Iraqis fleeing their country’s sectarian violence and wishing to enter Jordan will be required to obtain visas, Jordanian officials told IRIN on 18 September. But it is not clear when the new requirement will take effect.

The measure is meant to regulate the flow of refugees and allow security personnel to conduct thorough checks before allowing anyone to enter the country, said Ziad Zubi, a spokesman of the Interior Ministry.

“A decision has been taken to require that Iraqis have visas, but it is not clear when it will be implemented because an agreement must first be signed between Jordan and Iraq,” said Zubi.

Government spokesman Nasser Judeh said the new measure would hopefully facilitate things for both sides: “We have considered many options to regulate the entry of Iraqis and found this one is the best,” he said.

Over the past four years, 700,000 Iraqis have entered Jordan in search of refuge after life became impossible in violence-afflicted Iraq.

Security concerns

Jordanian officials are concerned the violence might spill over into the kingdom. Two years ago Iraqi suicide bombers blew themselves up in a triple attack on Amman hotels, killing 60 people and injuring 100 others.

Jordan afterwards imposed strict regulations on its borders to avoid similar incidents. Iraqis aged 18-45 were barred from entering and officials made sure fewer Iraqi Shias crossed the border.

Iraqis are sometimes forced to wait for hours at the mercy of border officials: Some are allowed in and given refugee status while others are refused entry. To many Iraqis, the decisions seem arbitrary.

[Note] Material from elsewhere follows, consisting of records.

Estimates, from a fitted model

Each compound, then its ML-estimated band gap [electronvolts]
CsSrCO$_{3}$F, 6.36
NbTlS3, 0.87
CuI$_{2}$ (P$\bar{3}$m1, trigonal), 1.50
Nb4PbO11 (R3), 3.15
LuV2BiO8, 2.59
Pd$_{0.8}$Sn$_{0.2}$F$_{4}$, 2.18
Cs$_{2}$SBr$_{6}$, 2.19
Cs$_{2}$As$_{2}$PdSe$_{6}$, 1.29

“There are no clear criteria followed on the border. You could be an old woman or a 15-year-old boy and still be turned away, or permitted to enter,” said Sattar Abdul Wahed, an Iraqi refugee who used to work as a taxi driver between Amman and Baghdad.

Iraqi ambassador to Jordan Saad Hayani did not expect the visa requirement to affect the number of Iraqis entering Jordan.

He said some Iraqis had been stranded at the border with Jordan for hours and sometimes even days before being denied entry to the kingdom. “We want this kind of treatment to stop. It’s better for Iraqis to show up at the border with a green light to enter instead of going through all the hassle and then being sent back,” said Hayani.

Another door closed

“It is clear that Jordan does not want to allow in more Iraqis because too many have entered. But is it our fault for being targeted by militias or even the Iraqi government?” said Abdul Sattar Jabbar, an Iraqi businessman living in Amman.
It is clear that Jordan does not want to allow in more Iraqis because too many have entered. But is it our fault for being targeted by militias or even the Iraqi government? 

Jabbar said many Sunnis would not want to visit the Jordanian embassy in Baghdad for fear of being kidnapped or killed by Shia death squads who control the roads leading to the embassy.

“With the requirement that Iraqis have visas, another door will be closed in our faces. We do not know where to turn,” he said.

Syria, which hosts some two million Iraqi refugees, has said it will require Iraqis to have visas once Ramadan is over around 13 October.

Jordan had asked the international community to help it cope with the situation, saying its fragile economy had been hit badly, with the estimated cost of hosting the Iraqis mounting to over US$1 billion.

Jordan is not the only neighbouring country to have imposed visas on Iraqis – Kuwait, Saudi Arabia and Iran have required visas from Iraqis for years.